--- license: apache-2.0 language: - en pipeline_tag: question-answering --- # litert-community/Gecko-110m-en This model provides a few variants of the embedding model published in the [Gecko paper](https://arxiv.org/abs/2403.20327) that are ready for deployment on Android or iOS using [LiteRT stack](https://ai.google.dev/edge/litert) or [google ai edge RAG SDK](https://ai.google.dev/edge/mediapipe/solutions/genai/rag). ## Use the models ### Android * Try out the gecko embedding model in the [google ai edge RAG SDK](https://ai.google.dev/edge/mediapipe/solutions/genai/rag). You can find the SDK on [GitHub](https://github.com/google-ai-edge/ai-edge-apis/tree/main/local_agents/rag) or follow our [android guide](https://ai.google.dev/edge/mediapipe/solutions/genai/rag/android) to install directly from Maven.

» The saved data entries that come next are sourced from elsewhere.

Relaxed structures: MnHg

One point defect at a time was put into MnHg: Mn vacancy; Hg-on-Mn antisite; Hg vacancy. The perfect cell has 32 atoms. Its lattice was held, and the atoms relaxed.

MnHg (Pm-3m), spin-polarized, relaxed in PBE:
{"group": "Pm-3m", "cell": {"a": 3.302}, "sites": [["Hg", "1b", 0.5, 0.5, 0.5], ["Mn", "1a", 0, 0, 0]]}

A neutral Mn vacancy in MnHg (Pm-3m), 32-atom cell, spin-polarized, relaxed in PBE:
{"group": "Fm-3m", "cell": {"a": 13.21}, "sites": [["Hg", "32f", 0.1191, 0.1191, 0.1191], ["Hg", "32f", 0.1263, 0.1263, 0.3736], ["Mn", "4b", 0, 0, 0.5], ["Mn", "8c", 0.25, 0.25, 0.25], ["Mn", "24d", 0, 0.25, 0.25], ["Mn", "24e", 0, 0, 0.2557]]}

A neutral Hg-on-Mn antisite in MnHg (Pm-3m), 32-atom cell, spin-polarized, relaxed in PBE:
{"group": "Fm-3m", "cell": {"a": 13.21}, "sites": [["Hg", "4a", 0, 0, 0], ["Hg", "32f", 0.1245, 0.1245, 0.3755], ["Hg", "32f", 0.1286, 0.1286, 0.1286], ["Mn", "4b", 0, 0, 0.5], ["Mn", "8c", 0.25, 0.25, 0.25], ["Mn", "24d", 0, 0.25, 0.25], ["Mn", "24e", 0, 0, 0.2506]]}

A neutral Hg vacancy in MnHg (Pm-3m), 32-atom cell, spin-polarized, relaxed in PBE:
{"group": "F-43m", "cell": {"a": 13.21}, "sites": [["Hg", "4a", 0, 0, 0], ["Hg", "4b", 0, 0, 0.5], ["Hg", "4d", 0.25, 0.25, 0.75], ["Hg", "24f", 0, 0, 0.25], ["Hg", "24g", 0.0038, 0.25, 0.25], ["Mn", "16e", 0.1258, 0.1258, 0.6258], ["Mn", "16e", 0.1259, 0.1259, 0.8741], ["Mn", "16e", 0.1288, 0.1288, 0.3712], ["Mn", "16e", 0.1288, 0.1288, 0.1288]]}

Relaxed structures: Ti2InC

Biaxial strain was applied to Ti2InC in the (11-20) plane. Positive strain is tensile. Indices refer to the conventional cell of the ordered crystal (P63/mmc). The atoms and the rest of the lattice relaxed, so that the only stress is the imposed one.

Ti2InC (P63/mmc), -1.5% biaxial strain in the (11-20) plane, relaxed in PBEsol (VASP):
{"group": "Cmcm", "cell": {"a": 3.13, "b": 5.303, "c": 13.819}, "sites": [["C", "4a", 0, 0, 0], ["In", "4c", 0, 0.3296, 0.25], ["Ti", "8f", 0, 0.334, 0.5796]]}

Ti2InC (P63/mmc), -0.75% biaxial strain in the (11-20) plane, relaxed in PBEsol (VASP):
{"group": "Cmcm", "cell": {"a": 3.119, "b": 5.343, "c": 13.925}, "sites": [["C", "4a", 0, 0, 0], ["In", "4c", 0, 0.3316, 0.25], ["Ti", "8f", 0, 0.3336, 0.5791]]}

Ti2InC (P63/mmc), +0.75% biaxial strain in the (11-20) plane, relaxed in PBEsol (VASP):
{"group": "Cmcm", "cell": {"a": 3.099, "b": 5.424, "c": 14.135}, "sites": [["C", "4a", 0, 0, 0], ["In", "4c", 0, 0.3348, 0.75], ["Ti", "8f", 0, 0.3331, 0.0783]]}

Ti2InC (P63/mmc), +1.5% biaxial strain in the (11-20) plane, relaxed in PBEsol (VASP):
{"group": "Cmcm", "cell": {"a": 3.089, "b": 5.465, "c": 14.24}, "sites": [["C", "4a", 0, 0, 0], ["In", "4c", 0, 0.336, 0.75], ["Ti", "8f", 0, 0.3329, 0.0779]]}

Ti2InC (P63/mmc), +1.5% biaxial strain in the (11-20) plane, other dimensions held, relaxed in PBEsol (VASP):
{"group": "Cmcm", "cell": {"a": 3.108, "b": 5.465, "c": 14.24}, "sites": [["C", "4a", 0, 0, 0], ["In", "4c", 0, 0.3352, 0.75], ["Ti", "8f", 0, 0.3331, 0.0777]]}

We have also published a [sample app](https://github.com/google-ai-edge/ai-edge-apis/tree/main/examples/rag). * Use the sentencepiece model as the tokenizer for the Gecko embedding model. ## Performance ### Android Note that all benchmark stats are from a Samsung S23 Ultra.

	Backend	Max sequence length	Init time (ms)	Inference time (ms)	Memory (RSS in MB)	Model size (MB)
dynamic_int8	GPU	256	1306.06	76.2	604.5	114
dynamic_int8	GPU	512	1363.38	173.2	604.6	120
dynamic_int8	GPU	1024	1419.87	397	871.1	145
dynamic_int8	CPU	256	11.03	147.6	126.3	114
dynamic_int8	CPU	512	30.04	353.1	225.6	120
dynamic_int8	CPU	1024	79.17	954	619.5	145

* Model Size: measured by the size of the .tflite flatbuffer (serialization format for LiteRT models) * Memory: indicator of peak RAM usage * The inference is run on CPU is accelerated via the LiteRT [XNNPACK](https://github.com/google/XNNPACK) delegate with 4 threads * The inference on GPU is accelerated via LiteRT GPU delegate. * Benchmark is done assuming XNNPACK cache is enabled * dynamic_int8: quantized model with int8 weights and float activations.